Given a pair of integers, double one and increment the other until equality

Solution 1:

This problem has been solved on reddit by our very own Lopsy:

https://www.reddit.com/r/mathriddles/comments/2v6eaj/doubling_and_adding_1/

I will summarize this answer. Call the operation $(x,y)\mapsto (x+1,2y) $ operation $1$, and call the other one $(x,y)\mapsto(2x,y+1) $ operation $2$.

You start with a pair $(a,a+b)$, where $a,b>0$ (possibly after switching the numbers). Let $\ell$ be a number to be chosen later: perform the following actions:

• operation #1 at total of $b$ times: $$(a+b,2^b(a+b))$$
• operation #2 a total $b-\ell+1$ times: $$(2^{b-\ell+1}(a+b),2^b(a+b)+b-\ell+1)$$
• operation #1 once: $$(2^{b-\ell+1}(a+b)+1,2^{b+1}(a+b)+2b-2\ell+2)$$
• operation #2 a total $\ell$ times: $$(2^{b+1}(a+b)+2^\ell,2^{b+1}(a+b)+2b-\ell+2)$$

Initially, the absolute difference between the numbers was $b$, and now it is $$ |2^\ell-2b+\ell-2|\tag{$*$} $$ As long as we can choose $\ell$ so that $(*)$ is less than $b$, than we have a procedure to decrease the absolute difference of the two numbers, which can be repeated until they are equal.

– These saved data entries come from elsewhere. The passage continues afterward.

Cu 2.481 2.492 9.091
Cu 5.072 2.476 9.095
Cu 7.565 2.515 9.067
Cu 10.061 2.533 9.065
Cu 7.579 5.039 9.073
Cu 10.054 5.027 9.07
Cu 10.016 7.524 9.113
Cu 7.561 7.553 9.075
Cu 2.472 5.008 9.163
Cu 5.091 5.016 9.164
Cu 2.5 7.547 9.159
Cu 5.098 7.574 9.153
Au 3.78 3.6 10.938
Au 1.124 8.827 10.93
Au 3.798 6.288 11.026
Au 3.898 8.989 10.986

A slab (Au4Cu80), relaxed in r2SCAN+rVV10 with the first 32 atoms held:
84
Lattice="10.0709 0 0 0 10.0709 0 0 0 25.6" pbc="T T F"
Cu 0 0 2
Cu 2.518 0 2
Cu 5.035 0 2
Cu 7.553 0 2
Cu 0 2.518 2
Cu 2.518 2.518 2
Cu 5.035 2.518 2
Cu 7.553 2.518 2
Cu 0 5.035 2
Cu 2.518 5.035 2
Cu 5.035 5.035 2
Cu 7.553 5.035 2
Cu 0 7.553 2
Cu 2.518 7.553 2
Cu 5.035 7.553 2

It turns out that for all $b\ge 2$, there exists an $\ell$ which satisfies $(*)$. Rearranging, this equivalent to solving $$ b\le 2^{\ell}+\ell-2\le 3b\tag{$**$} $$ The remainder of the proof is then to (i) show that $(**)$ has a solution for all $b\ge 2$, which may involve brute force checking for some small cases, and to (ii) show how to handle the special case $(a,a+1)$ (there exists a 10 step solution).